Phil Niekro, the Silver Bullets manager, is right, but he understates the situation. American society is systemmatically squandering half of its baseball talent.

But the current emphasis on gender equity is separate but equal. Women athletes at Harvard want the same resources for their teams as men. That's a good impulse. Such equal funding is fair, and the law--Title IX--requires it.

But still better would be to drop the artificial distinction between women's and men's sports. Let's do battle together on the field of play. May the best players win.

This might hurt the level of participation of women in athletics, at least at first. But I don't think it would be women who would put up the greatest resistance to such an idea. Secretly, men have got to be scared to death by the possibility of being beat, defeated--outmanned, if you will--on the field of play by women.
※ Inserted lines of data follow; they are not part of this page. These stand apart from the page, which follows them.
CsTlPb2F6 (R3)

The starting structure is that of CsPbF3 (R3c), with half of the Cs replaced by Tl in one ordered arrangement.

VASP relaxed the cell in PBE, with PBE PAW potentials (F, Cs_sv, Tl_d, Pb_d), a 520 eV cutoff, Gaussian smearing of 0.02 eV. That geometry also served for the hybrid PBE0@PBE (GPAW). A copy was also relaxed with the machine-learned potential SevenNet-0.

Computing times, on virtual CPUs of a shared server
Method | k-points | One run
PBE (VASP) | 5×5×5 | not given
mBJ (VASP) | 5×5×5 | not given
PBE0@PBE (GPAW) | 3×3×3 | 2.1 min on 4 CPUs
SevenNet-0 | n/a | under 1 s on 1 CPU
One run is the wall time to compute the 10-atom cell from scratch, at fixed geometry with those k-points, plus any analysis of its bands, orbitals and charges, which differs between methods.

The PBE0@PBE k-mesh misses a band edge, which was reached by a step of 0.13 eV along the PBE bands. Spin-orbit coupling is left out of the properties listed below, though the crystal holds Pb and Tl. In PBE, the conduction edge lies off the points of symmetry and was only roughly located, which at times puts the electron mass 10% or more off.

Property | Method and value
Band gap (eV) | PBE gives 3.48, PBE0@PBE gives 5.27
Formation energy (eV/atom) | PBE gives −2.325, SevenNet-0 gives −2.303
Volume per atom (Å³) | PBE gives 22.53, SevenNet-0 gives 22.55
Bulk modulus (GPa) | SevenNet-0 gives 28
Harmonic-mean electron mass (m_e) | PBE gives 0.853
Harmonic-mean hole mass (m_e) | PBE gives 0.70

In PBE the gap is indirect; the valence edge is mainly F p and Pb s; the conduction edge is mainly Pb p and F p.

At 0 K, SevenNet-0 finds no imaginary vibration in a supercell of 80 atoms.

The crystal is trigonal (R3). Its primitive cell in extended XYZ format, in Å:
10
Lattice="-3.4486 -1.9911 5.4688 3.4486 -1.9911 5.4688 0 3.9822 5.4688" pbc="T T T"
F 0.43 2.253 6.97
F 1.736 -1.499 6.97
F -2.166 -0.755 6.97
F -0.52 -1.828 9.571
F 1.843 0.464 9.571
F -1.323 1.365 9.571
Cs 0 0 12.136
Tl 0 0 3.615
Pb 0 0 16.273
Pb 0 0 8.106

The Silver Bullets represent a good start, but they are far from the ideal. The perfect professional baseball team should have women and men on it.

Give the idea 20 years. It's 2014, and Marion B. Gammill, president of the United North American Free Trading States trots out to the mound at Dodger Stadium to throw the first ball for Game 1 of the World Series between L.A. and the new expansion team from Kuala Luampur.

Gammill hands the ball to the pitcher, a foul-mouthed, hard-sliding former Little Leaguer from Pasadena, Calif., who spits tobacco juice on the president's high heels.

"May the best ballplayer win," she says.